MobileRead Forums - View Single Post

ignatz · 03-12-2004, 04:52 PM

Okay, now I've got a good one. The core of this scoop came from the sitescooper mailing list and was written by Kennis Koldewyn. I've just expanded and tweaked it a bit. The basic idea is great. You have an html file on your desktop that contains links to all the text only menus at the NYT. This local html file is your URL. The site file is 3 levels deep, so you get your local file as the top level, then the link to headlines, and finally the stories. In preliminary testing it has performed admirably.

However, there are a few outstanding issues. First, I recommend that you severely limit the categories from which you download. There are a lot of stories available and your converted file can easily get big in a hurry. The raw html file here has every option commented out except for National and International headlines. But I have included every category that you see on this page. What you must do is delete the open and close comment markers on the sections that you want. (Open comment is "".) I've been using only 10 sections and I can quickly go up to 900KB unconverted. (iSilo then shrinks this back down to around 300KB.) If your raw converted filesize is above 500KB, sitescooper will stop scooping.

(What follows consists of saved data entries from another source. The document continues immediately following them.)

Task: estimate the rev-vdW-DF2//r2SCAN+rVV10 result for methanesulfonic acid adsorbed on bare Ru(0001) (1.01 nm² cell) (remark: this method missed its lab check on desorption; a lower, reacted state exists).
Answer: molecular adsorption energy (negative if bound) -0.86 eV

Q: What does PBEsol + harmonic transition-state theory on rescaled r2SCAN geometries and vibrations give for Bᵢ diffusion in TaC (tantalum monocarbide) [Fm3̄m] (p(B₂H₆) = p(H₂) = 1 bar, assuming a dilute solution and no compound formation) (remark: not checked against measurements)?
A: The log10 of the permeability in atoms/(m s) (100 °C) is -41.2, the log10 of the permeability in atoms/(m s) (400 °C) is -10.5 and the log10 of the permeability in atoms/(m s) (800 °C) is 3.8.

Q: What does B2GP-PLYP-D3(BJ)//ωB97X-D3(BJ) give for gaseous SbH2(SiH3) (name: dihydrido(silyl)antimony) (remark: not checked against measurements)?
A: The vertical ionization energy is 9.20 eV and the adiabatic ionization energy is 8.49 eV.

Q: What does RPBE ΔSCF on r2SCAN+rVV10 geometries give for a Cl atom (in Cl3Si; bonded to Si; one of 2 alike) of reacted SiCl4 (split into Cl3Si (on Ni and Si) and Cl (on Si)) on bare NiSi (010) substrate (Pnma axes, b < a, c) (adsorbed at a surface density of 0.89 × 10¹⁴ per cm²) (remark: not checked against measurements; the thin slab distorts; the surface is metastable, as it has a lower form; other products may be lower)?
A: The core-level Cl 2p3/2 binding-energy shift (relative to Cl bonded to Si in gaseous SiCl4, after adding the adsorbate-free surface's work function) is -2.46 eV.

Task: estimate the DFT-PBEsol result for the band of the bend of SiH bonded to Cl and two O (2 modes per cell) at the reacting site after the step O-SiHCl2* + H2O → O-SiHCl(OH)* + HCl (earlier: SiHCl3 binds at O-H and loses Cl as HCl) on amorphous SiO₂ surface model (OH coverage = 4.1 nm⁻²) (1.5 nm² surface cell) (remark: not checked against measurements; one small patch, and a learned potential made the glass; the product may have lower forms; rough, from few k-points).
Answer: infrared intensity (per cell, summed over both in-plane directions) 250 km/mol

Q: What does B2GP-PLYP-D3(BJ)//ωB97X-D3(BJ) give for Cl atom loss from gaseous MoO₂Cl₂ to form MoO₂Cl (remark: not checked against measurements)?
A: The bond dissociation energy at 0 K is 4.36 eV.

Task: estimate the LDA on PBEsol geometries result for Cu randomly substituted for Al in intermetallic CuAl [C2/m] (6% of Al sites, equivalent to 3.0 per 100 total lattice sites).
Answer: density of states at the Fermi level 0.21 states/(eV atom)

Q: What does DFT-r2SCAN give for Zr2CS MAX phase [P63/mmc] (r2SCAN structure)?
A: The mean Fermi velocity is 6.41 ×10⁵ m/s.

Q: What does HSE06//r2SCAN+rVV10 give for the removal of one surface atom as SiH4(g) on 4H-SiC(0001), with one H on each top Si atom, after adsorbing 8.1 H per nm² (0.98 nm² supercell) (remark: not checked against measurements; a rebuilt layer, which a real surface needn't reach; an upper bound; on the hexagonally stacked one of this polytype's two terraces)?
A: The removal energy (at the easiest site found, with any ligands taken from the surface) is 2.43 eV.

Q: What does r2SCAN+rVV10 give for polar orthorhombic (Pca21) ZrO₂ with La on 6.25% of the cation sites and compensating vacancies on 1.56% of the O sites ((001) epitaxial film, -2% biaxial strain, alloy modeled by one Zr₃₀La₂O₆₃ SQS)?
A: The volume per cation site is 33.66 Å³, the mean polar displacement of the anions from their fluorite sites is 0.295 Å and the mean in-plane stress (positive if tensile) is -8.6 GPa.

Q: What does PBEsol on r2SCAN geometries give for Co on V's site in V2AlC [P63/mmc] (remark: not checked against measurements)?
A: The solution energy (against bulk Co and bulk V) is 1.53 eV.

Task: estimate the PBE0-D3(BJ)//ωB97X-D3(BJ) result for the gas-phase DEA reaction SiFI₃ + e⁻ → SiI₃ + F⁻ (remark: not checked against measurements).
Answer: thermochemical threshold energy at 0 K 2.65 eV

Q: What does r2SCAN+rVV10 give for initially clean Ir(111) after adsorption of 15.7 Br atoms per nm² (0.76 nm² supercell) (remark: a rebuilt layer, which a real surface needn't reach)?
A: The number of broken back bonds in the cell is 17.

Task: estimate the HSE06 on r2SCAN+rVV10 geometries result for tetragonal (P42/nmc) HfO2 with Mg on 3.12% of the cation sites and compensating vacancies on 1.56% of the O sites (clamped to the polar phase's (111) plane at +2% biaxial strain, in its own lowest orientation, one quasi-random Hf31MgO63 cell) (remark: not checked against measurements; the tetragonal cell is distorted, and is tetragonal only on average).
Answer: calculated band gap (counting any defect levels) 5.7 eV

Q: What does rev-vdW-DF2 give for the elementary step C₂H₆* → C₂H₅* + H* at the Al/Ni-terminated (110) surface of NiAl (remark: this method missed its lab check)?
A: The activation barrier from the adsorbed reactant is 1.31 eV and the energy of the transition state relative to the gas-phase reactant is 1.11 eV.

Q: What does rev-vdW-DF2 give for Si-terminated IrSi(011) slab (axes b < a < c) carrying adsorbed SiHCl?
A: The net Bader charge on the adsorbate is 0.67 e, the work function change on adsorption (one adsorbate per 1.57 nm²) is 0.09 eV and the highest harmonic wavenumber of the adsorbate is 2101 cm-1.

Task: estimate the PBE0-D3(BJ) on r2SCAN+rVV10 geometries result for the reaction Hf-O + HCl → Hf-Cl + H-O of one molecule with one Hf-O bond in HfSiO₄ with an amorphous structure (attack at the Hf of one HfO6 unit, on a typical 2.11 Å bond whose leaving O is linked to 1 Si and 2 Hf at 92° and 135° to it) (remark: barely checked against measurements; a learned potential made the glass; probably about 0.2 eV too low, to judge by coupled cluster on molecules; the search is unsure in glasses with a metal; the attacked bond doesn't fully break).
Answer: transition-state energy (relative to the free gas and the empty glass) 1.04 eV and activation barrier (from the molecule's lowest state beside the bond) 0.06 eV

Task: estimate the r2SCAN+rVV10 result for MoCl5 adsorbed on a full inhibitor layer of pinacolborane (bound by HBpin + H* → BC6H12O2* + H2; 1.7 per nm²) on a-Si₃N₄ with an areal density of 4.3 per nm² for NH₂ and 4.3 per nm² for NH (surface cell area 1.16 nm²) (remark: not checked against measurements; one patch of a glass that a learned potential made; the slab has a lower form).
Answer: molecular adsorption energy (negative if bound) -0.92 eV

Q: What does DFT-HSE06 give for N on O's site next to N on O's site in bixbyite In2O3 [Ia-3] (in its lowest form at each charge) (remark: not checked against measurements)?
A: The transition level above valence band (+3/+2) is 1.66 eV, the pressure coefficient of the transition level's height above the valence band (+3/+2) is -42 meV/GPa and the pressure coefficient of the transition level's depth below the conduction band (+3/+2) is 79 meV/GPa.

Task: estimate the DFT-HSE06 result for vacant O site near the boundary between non-crystalline HfO₂ and non-crystalline InGa₃Zn₂O₈ (distance to interface 1 = 1.4 Å, in a-InGa₃Zn₂O₈, nearest neighbors 2 × Ga, 1 × Hf) (remark: one site in one model; a metastable level; the glass itself may hold the carrier; includes a wider rearrangement of the stack; not converged with the cell's size; this method missed its lab check).
Answer: transition level above valence band of amorphous InGa3Zn2O8 (+1/0) 2.10 eV, transition level below conduction band of amorphous InGa3Zn2O8 (+1/0) 0.76 eV, transition level above valence band of amorphous HfO2 (+1/0) 1.58 eV and transition level below conduction band of amorphous HfO2 (+1/0) 3.98 eV

Q: What does r2SCAN+rVV10 give for a freestanding HfO₂ membrane with (101) faces and 6 cation layers, derived from the polar oIII polymorph (Pca2_1) (polar c axis, 36 Å² surface cell with 3 H₂O adsorbed per face and 1 H⁺ moved from the P+ face to the P− face) (remark: not checked against measurements)?
A: The change from the bulk in the spacing between cation layers 1 and 2 (counted from the polarization's positive face) is -9.8 %, the change from the bulk in the spacing between cation layers 2 and 3 (counted from the polarization's positive face) is 4.7 %, the change from the bulk in the spacing between cation layers 3 and 4 (counted from the polarization's positive face) is -2.3 %, the change from the bulk in the spacing between cation layers 4 and 5 (counted from the polarization's positive face) is 1.0 % and the change from the bulk in the spacing between cation layers 5 and 6 (counted from the polarization's positive face) is -1.9 %.

Q: What does DFT-HSE06 give for an O dangling bond (backed by one Si) near the interface of SiO2 on Si(111) (at a depth of 4.2 Å in amorphous SiO₂ from interface 1) (remark: one site in one model; the defect moves or rebonds away from this site)?
A: The net spin moment (charge state +1) is 0.00 μB, the length of the O atom's shortest bond, to Si (charge state +1) is 1.633 Å and the intrinsic atomic orbital (IAO) charge of the O atom (charge state +1) is -0.92 e.

Q: What does ωB97X-D3(BJ) give for gaseous SnEt3 (name: triethyltin)?
A: The zero-point energy is 5.319 eV.

Q: What does CCSD(T)//ωB97X-D3(BJ) give for the gas-phase dissociative electron attachment e⁻ + TeH(NMe2) → Te(NMe2) + H⁻ (remark: not checked against measurements)?
A: The thermochemical threshold energy at 0 K is 1.83 eV.

Q: What does DFT-r2SCAN give for an O atom (bonded to 4 Ga; 2.96 Å from the defect) at interstitial H (charge -1; as a hydroxyl; nearest metals Ga at 2.4 Å, Ga at 2.4 Å, Ga at 2.5 Å, Ga at 2.8 Å and Ga at 3.2 Å) in glassy Ga₂O₃ (remark: such values missed their lab check; a learned potential made the glass; metals trap two of the electrons, and in HSE06 such forms are almost never as stable as charge +1; includes a lasting rearrangement of the glass)?
A: The quadrupole coupling C_Q of ¹⁷O is -2.31 MHz and the field-gradient asymmetry η is 0.76.

Q: What does r2SCAN-D4//ωB97X-D3(BJ) give for I atom loss from gaseous ZnBrI to form ZnBr (remark: not checked against measurements)?
A: The bond dissociation energy at 0 K is 3.21 eV.

Task: estimate the HISS result for a Ge dangling bond (backed by three Ge) near the interface of HfO2 on Ge(001) (0.7 Å into the Ge from interface 2, the lower (001) face of Ge against HfO2, total charge +1, reaction: Ge-H + H on an anion → bare Ge + H2) (remark: one path at one site in one model; the end was held apart, and is no minimum; the H2 is bound to the site; not checked against measurements).
Answer: energy of the final state relative to the neutral dangling bond alone, H2 in the gas and a hole at the valence edge of Ge 0.06 eV

Task: estimate the PBEsol on rescaled r2SCAN geometries result for a free-standing 0.71 nm thick (111) film of Al3Sc [Pm-3m] (3 atomic layers, 300 K, current along [1-21]) (remark: not checked against measurements).
Answer: ballistic conductance per width 3.03 G₀/nm, ballistic conductance per cross-sectional area 0.332 ×10¹⁵ S/m², ratio to the bulk's ballistic conductance per area 0.587 and ratio to the bulk's conductivity (at the same constant relaxation time) 0.269

Q: What does HSE06 on r2SCAN geometries give for an O atom (bonded to 1 In, 1 Ga and 1 Zn; to 1 In, 1 Ga and 2 Zn without the defect; 3.92 Å from the defect) at an O vacancy holding two H (charge +2; as one H on metal and a hydroxyl; the missing O was bonded to 3 In; nearest metals In at 1.9 Å, In at 2.1 Å, In at 2.3 Å, In at 3.1 Å and Ga at 3.3 Å) in a-InGaZnO (In:Ga:Zn = 2:1:1) (remark: such values missed their lab check; a learned potential made the glass)?
A: The quadrupole coupling C_Q of ¹⁷O is 5.04 MHz.

Task: estimate the ωB97M-V//ωB97X-D3(BJ) result for the reaction Ga(NCO)(g) + e⁻ → Ga⁺(g) + NCO(g) + 2e⁻ (remark: not checked against measurements).
Answer: thermochemical threshold energy at 0 K 10.51 eV

Q: What does HSE06 + Boltzmann transport with a constant mean free path give for intermetallic MoBe₁₂ [I4/mmm] (DFT-r2SCAN optimised crystal structure) (remark: the same calculation in r2SCAN missed its lab check; the mean Hall coefficient's sign depends on the scattering that is assumed)?
A: The ordinary weak-field Hall coefficient at 295 K (negative if electron-like) (field along a) is -1.22 ×10⁻¹⁰ m³/C, the ordinary weak-field Hall coefficient at 295 K (negative if electron-like) (field along c) is -3.10 ×10⁻¹⁰ m³/C and the ordinary weak-field Hall coefficient at 295 K (negative if electron-like) (averaged over directions) is -1.84 ×10⁻¹⁰ m³/C.

Task: estimate the PBEsol + Boltzmann transport with a constant mean free path result for YIr4B4 [P42/n] (r2SCAN structure) (remark: the same calculation in r2SCAN missed its lab check; so anisotropic that a polycrystal's value can lie far from the mean).
Answer: apparent carrier density from the size of the mean Hall coefficient at 295 K 4.50 ×10²² cm⁻³ and Hall mobility at 295 K per nm of mean free path 0.484 cm²/(V s)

You have to add a parameter into your scooping command to redefine the limit. For example, if your command is:

perl sitescooper.pl -site NYTimes.site -misilox

and sitescooper is reporting that it's running over the limit, you can add a parameter like the following:

perl sitescooper.pl -site NYTimes.site -limit 1000 -misilox

This will up the limit to 1000KB. If it's still not enough go back and change it again.

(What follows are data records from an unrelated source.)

{"compound": "AlInPAs", "space_group": "R3m, rhombohedral", "method": "GGA-PBEsol", "calculated E_gap [eV]": 1.17}
{"compound": "ScNbO4", "space_group": "P-4m2", "system": "at 20 GPa", "method": "revPBE", "calculated E_gap [eV]": 1.86, "measured": "ScNbO4 (monoclinic wolframite-type, P2/c) at ambient pressure: band gap = 4.8 eV (powder, UV-vis diffuse reflectance)"}
{"compound": "InMo3S3", "space_group": "P63/m, hexagonal", "method": "HSE03", "calculated E_gap [eV]": 0.00}
{"compound": "Cd4SSeTe2", "space_group": "Pm, monoclinic", "method": "B3PW91", "calculated E_gap [eV]": 1.23}
{"compound": "Li2Na2OTe", "space_group": "R-3m, rhombohedral", "method": "WC", "calculated E_gap [eV]": 0.60}
{"compound": "GeBi2Te4", "system": "sheet", "method": "HSE", "remark": "doubtful: the step to a band edge, which was taken from another method's bands, may not hold here", "calculated E_gap [eV]": 0.60}
{"compound": "InSc2AlO6", "space_group": "R3", "system": "+1.5% biaxial strain in the (0001) plane, other dimensions held", "method": "HSE", "calculated E_gap [eV]": 5.25}
{"compound": "kieserite-type MgH2SeO5", "space_group": "C2/c", "method": "HSE06@PBE", "calculated E_gap [eV]": 5.43}
{"compound": "Zr4Co7Ge6", "space_group": "Im-3m", "system": "-1.5% uniaxial strain along [001]", "method": "GGA-PBE", "calculated E_gap [eV]": 0.00}
{"compound": "NbK3O8", "space_group": "I-42m, tetragonal", "method": "HSE06@PBE", "calculated E_gap [eV]": 5.10}
{"compound": "Sn3SSe4Te", "space_group": "P3m1, trigonal", "method": "PBE+D3(BJ)", "calculated E_gap [eV]": 0.00}
{"compound": "TeSe5", "space_group": "C2, monoclinic", "system": "under 3 GPa", "method": "GGA-PBE", "calculated E_gap [eV]": 0.30}
{"compound": "calcium fluoride", "space_group": "Fm-3m, cubic", "system": "under 2.5 GPa", "method": "rSCAN", "calculated E_gap [eV]": 8.16, "measured": "CaF2 (Fm-3m) at ambient pressure: band gap = 12.0 eV"}
{"compound": "AlIn3Y2N6", "space_group": "Cm, monoclinic", "system": "at the lattice parameters of Y2Sc3AlN6", "method": "r²SCAN", "calculated E_gap [eV]": 1.04}
{"compound": "Ru2SrBaO6", "space_group": "Imm2, orthorhombic", "system": "(001) biaxial strain, ε = +1.6%", "method": "GGA-PBE", "calculated E_gap [eV]": 0.00}
{"compound": "SnSiGe2", "space_group": "P3m1", "system": "+3% uniaxial strain along [11-20], other dimensions held", "method": "LDA+SOC", "calculated E_gap [eV]": 0.00}
{"compound": "NbHf3O8", "space_group": "P-4m2, tetragonal", "system": "(110) biaxial strain, ε = +0.8%", "method": "r²SCAN", "calculated E_gap [eV]": 0.00}
{"compound": "ordered AlP0.5As0.5", "space_group": "R3m, rhombohedral", "system": "(0001) biaxial strain, ε = +2.4%", "method": "GW (G₀W₀@PBE)", "calculated E_gap [eV]": 2.00}
{"compound": "tungsten disulfide", "space_group": "P63/mmc, hexagonal", "system": "(0001) biaxial strain, ε = +1.5%", "method": "PW91", "calculated E_gap [eV]": 0.86, "measured": "unstrained WS2 (2H, P63/mmc): band gap = 1.4 eV (bulk, indirect)"}
{"compound": "SbSI", "space_group": "Pnma", "system": "started as Pna21", "method": "r2SCAN+D3(BJ)", "calculated E_gap [eV]": 1.84, "measured": "optical gap = 1.95 eV (paraelectric, 300 K, optical absorption edge)"}
{"compound": "SnCdS2", "space_group": "P4mm, tetragonal", "method": "GGA-PBE", "calculated E_gap [eV]": 0.00}
{"compound": "ordered In0.75Ga0.25Se", "space_group": "I422, tetragonal", "system": "at the lattice parameters of In3GaS4", "method": "GGA-PBEsol", "calculated E_gap [eV]": 0.00}
{"compound": "ZrHf2GeO8", "space_group": "P2/m, monoclinic", "method": "HSE06@PBE", "calculated E_gap [eV]": 4.41}
{"compound": "ZrSeTe", "system": "atomically thin sheet, +1% equibiaxial in-plane strain", "method": "GGA-PBE", "calculated E_gap [eV]": 0.00}
{"compound": "H4MnO2Br2", "space_group": "C2/m, monoclinic", "system": "+3% [010] uniaxial strain, lateral dimensions fixed", "method": "r2SCAN+rVV10", "remark": "not the ground state", "calculated E_gap [eV]": 3.01}
{"compound": "CePd2Si2", "space_group": "I4/mmm", "system": "-2.4% biaxial strain in the (001) plane", "method": "LAK", "calculated E_gap [eV]": 0.00, "measured": "unstrained CePd2Si2 (I4/mmm): band gap = 0 eV (a metal, no gap)"}
{"compound": "ordered Sc0.5Ga0.5N", "space_group": "P3m1, trigonal", "method": "HSE", "calculated E_gap [eV]": 3.29}
{"compound": "GaIn3NAs3", "space_group": "Pmm2, orthorhombic", "method": "GGA-PBEsol", "calculated E_gap [eV]": 0.00}
{"compound": "ordered In0.5Ga0.5P", "space_group": "P-4m2, tetragonal", "system": "at the lattice parameters of InGaAs2", "method": "PBE0", "calculated E_gap [eV]": 1.63, "measured": "In0.5Ga0.5P (phase not stated): band gap = 1.83 eV (p-type layer in tandem cell)"}
{"compound": "Nb2SSeTe2", "space_group": "P3m1", "system": "on the lattice of Re2SSeTe2", "method": "DFT-LDA", "calculated E_gap [eV]": 0.00}
{"compound": "Os3Ga", "space_group": "Fm-3m", "method": "r²SCAN", "calculated E_gap [eV]": 0.00}
{"compound": "Pb2HfSnO6", "space_group": "P4/m", "method": "DFT-LDA", "calculated E_gap [eV]": 2.27}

Also, some of the categories keep stories that are way out of date. If the stories are more than 10 days old, the URL that this site file uses gets redirected (because of the way that NYT archives their old content) and you lose the printer-friendly page. So if that page is split over two pages, you won't get the second page. I have tried a few tricks, such as setting the "StoryFollowLinks" parameter in the site file to 1, but hasn't worked. I'm also looking at possible ways to filter out the older URLs and just not scoop them at all, but that involves some perl date manipulation, and I haven't got that knack yet.

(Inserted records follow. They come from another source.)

cubic V3Zn (space group Pm-3m) by DFT-PBEsol -> density of states N(E) averaged over approximately EF ± 0.2 eV 1.554 states/eV per atom, mean carrier speed at the Fermi energy 2.448 10⁵ m/s, spin polarisation of the electronic states near the Fermi level -2.05 %, maximum local spin moment 0.088 μB
tetragonal PbTi8 (space group I4/mmm) by DFT (r2SCAN) (remark: doubtful: the average over energy may be far from the value at the Fermi level itself, and can even change the other way) -> density of states N(E) averaged over approximately EF ± 0.2 eV 1.125 states/eV per atom
tetragonal Co4GaSc5 (space group P4/mmm), +1.6% strain applied along the [100] axis by DFT (r2SCAN) -> density of states N(E) averaged over approximately EF ± 0.2 eV 0.378 states/eV per atom, spin polarisation of the electronic states near the Fermi level 16.19 %, maximum local spin moment 1.183 μB
tetragonal CdCuSe4Zn2 (space group I-42m) by TASK -> density of states N(E) averaged over approximately EF ± 0.2 eV 0.618 states/eV per atom
cubic PtRhV4 (space group F-43m), +2.4% (001) biaxial strain by MS-B86bl -> density of states N(E) averaged over approximately EF ± 0.2 eV 0.831 states/eV per atom
orthorhombic NiPt (space group Amm2), +0.5% strain applied along the [001] axis by DFT (r2SCAN) -> density of states N(E) averaged over approximately EF ± 0.2 eV 1.072 states/eV per atom, spin polarisation of the electronic states near the Fermi level -71.87 %, maximum local spin moment 0.974 μB, strain energy per atom 0.072 meV atom⁻¹, applied uniaxial stress (σ > 0 for tension) 0.733 GPa [experiment: unstrained Ni0.5Pt0.5 (alloy, Fm-3m): ordered moment 0.28 μB (for Ni, magnetic diffuse neutron scattering)]
orthorhombic B2CoMn (space group Pmc2_1) by DFT-PBEsol (remark: doubtful: the average over energy may be far from the value at the Fermi level itself, and can even change the other way) -> density of states N(E) averaged over approximately EF ± 0.2 eV 0.632 states/eV per atom
hexagonal MnTe (manganese telluride) (space group P6_3/mmc) by WC -> density of states N(E) averaged over approximately EF ± 0.2 eV 0.364 states/eV per atom, mean carrier speed at the Fermi energy 3.104 10⁵ m/s, maximum local spin moment 3.813 μB [experiment: ordered moment 5 μB (NiAs type, for Mn)]
cubic NbO6Sr2Ti (space group Fm-3m) by HLE17 -> density of states N(E) averaged over approximately EF ± 0.2 eV 0.246 states/eV per atom
cubic Fe5Hf (space group F-43m), -2% (001) biaxial strain by DFT (r2SCAN) -> density of states N(E) averaged over approximately EF ± 0.2 eV 0.371 states/eV per atom, spin polarisation of the electronic states near the Fermi level -30.78 %, maximum local spin moment 3.034 μB, atomic orbital magnetic moment (most magnetic element) 0.043 μB, strain energy per atom 10.56 meV atom⁻¹, ⟨σ∥⟩ (tension positive) -6.543 GPa
monoclinic Fe3Pt (space group P2/m) by PBEsol+SOC -> density of states N(E) averaged over approximately EF ± 0.2 eV 0.775 states/eV per atom, maximum local spin moment 2.690 μB, maximum absolute local orbital moment 0.063 μB [experiment: Fe3Pt (ordered fcc, Pm-3m): ordered moment 2.7 μB (for Fe)]
WHfSi3C5 (space group P3m1) by LAK -> density of states N(E) averaged over approximately EF ± 0.2 eV 0.295 states/eV per atom
orthorhombic AlFe2Sc2 (space group Immm) by DFT-PBEsol -> density of states N(E) averaged over approximately EF ± 0.2 eV 0.905 states/eV per atom, spin polarisation of the electronic states near the Fermi level -22.48 %, GH 44.98 GPa, isotropic Young's modulus in the Voigt–Reuss–Hill (VRH) scheme 119.6 GPa, maximum local spin moment 0.593 μB, νH 0.329
AuSb (space group P21/m) by DFT-PBEsol -> density of states N(E) averaged over approximately EF ± 0.2 eV 0.427 states/eV per atom, mean carrier speed at the Fermi energy 10.38 10⁵ m/s
trigonal Al2LaLiPt2 (space group P-3m1) by LAK -> density of states N(E) averaged over approximately EF ± 0.2 eV 0.607 states/eV per atom
orthorhombic CoTa (space group Immm) by rSCAN -> density of states N(E) averaged over approximately EF ± 0.2 eV 0.723 states/eV per atom
cubic Cu7Sn (space group Fm-3m) by DFT-PBEsol -> density of states N(E) averaged over approximately EF ± 0.2 eV 0.300 states/eV per atom
Zr2Nb3Te4 (space group Cm) by DFT-PBEsol -> density of states N(E) averaged over approximately EF ± 0.2 eV 0.470 states/eV per atom
B2 CoGa (space group Pm-3m) by N12-SX -> density of states N(E) averaged over approximately EF ± 0.2 eV 0.260 states/eV per atom, mean carrier speed at the Fermi energy 4.154 10⁵ m/s
hexagonal BaCo3Cu2 (space group P6/mmm) by hybrid DFT (HSE06) -> density of states N(E) averaged over approximately EF ± 0.2 eV 0.329 states/eV per atom, spin polarisation of the electronic states near the Fermi level -32.27 %, GH 29.43 GPa, isotropic Young's modulus in the Voigt–Reuss–Hill (VRH) scheme 76.68 GPa, elastic constant C11 102.9 GPa, elastic constant C12 51.68 GPa
cubic CaCu (space group Pm-3m) by mBEEF -> density of states N(E) averaged over approximately EF ± 0.2 eV 0.780 states/eV per atom, mean carrier speed at the Fermi energy 5.996 10⁵ m/s
L12 trinickel aluminide by DFT (LDA) (remark: doubtful: the run may have ended in a false, metastable or unconverged electronic or spin state) -> density of states N(E) averaged over approximately EF ± 0.2 eV 1.149 states/eV per atom, mean carrier speed at the Fermi energy 2.166 10⁵ m/s, maximum local spin moment 0.000 μB [experiment: ordered moment 0.075 μB (cubic Cu3Au type (L1_2), for Ni, magnetisation)]
hexagonal zirconium monoxide by BLYP -> density of states N(E) averaged over approximately EF ± 0.2 eV 0.062 states/eV per atom
L10 NiFe (space group P4/mmm) by rev-vdW-DF2+SOC -> density of states N(E) averaged over approximately EF ± 0.2 eV 0.645 states/eV per atom, maximum local spin moment 2.494 μB, maximum absolute local orbital moment 0.047 μB [experiment: Fe0.5Ni0.5 (alloy, Fm-3m): ordered moment 2.54 μB (single crystal, for Fe, 300 K, disordered, neutron scattering)]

Also, sometimes I've seen story pages left blank on one run that work fine on the next run. This may be some sort of network issue or something. But if it doesn't work the first time through, try running it again and see if it picks up what it missed the first time around.

Regardless, in my testing it has worked fabulously. There's no cookies issue. The printer friendly pages make for nice reading. If you've been waiting for a non-Avantgo NYTimes, here's your chance. If this works for you, please let me know! If you encounter any weird behavior, please let me know. I haven't checked even a 1/4 of the possible pages, so anything could happen. The movies section had slightly different formatting than the other pages and required a little tweaking. Some other section might also.

To summarize, download the new_york_times.html file below (actually it shows up as new_york_time.txt, because html extension is not allowed - once you download it, change the extension back to html). Download the NYTimes.site file. Put them in your sitescooper folder. You will have to edit the URL portion of the site file to reflect exactly where the new_york_times.html file is. Then create a batch to run this one exclusively, like in the examples at the top of the page, or add the NYTimes.site file to your sites directory and let it run when the rest of your sites run.

Sitescooper is more complicated than the other guys, but well worth the effort. Any questions or comments? Let me hear it...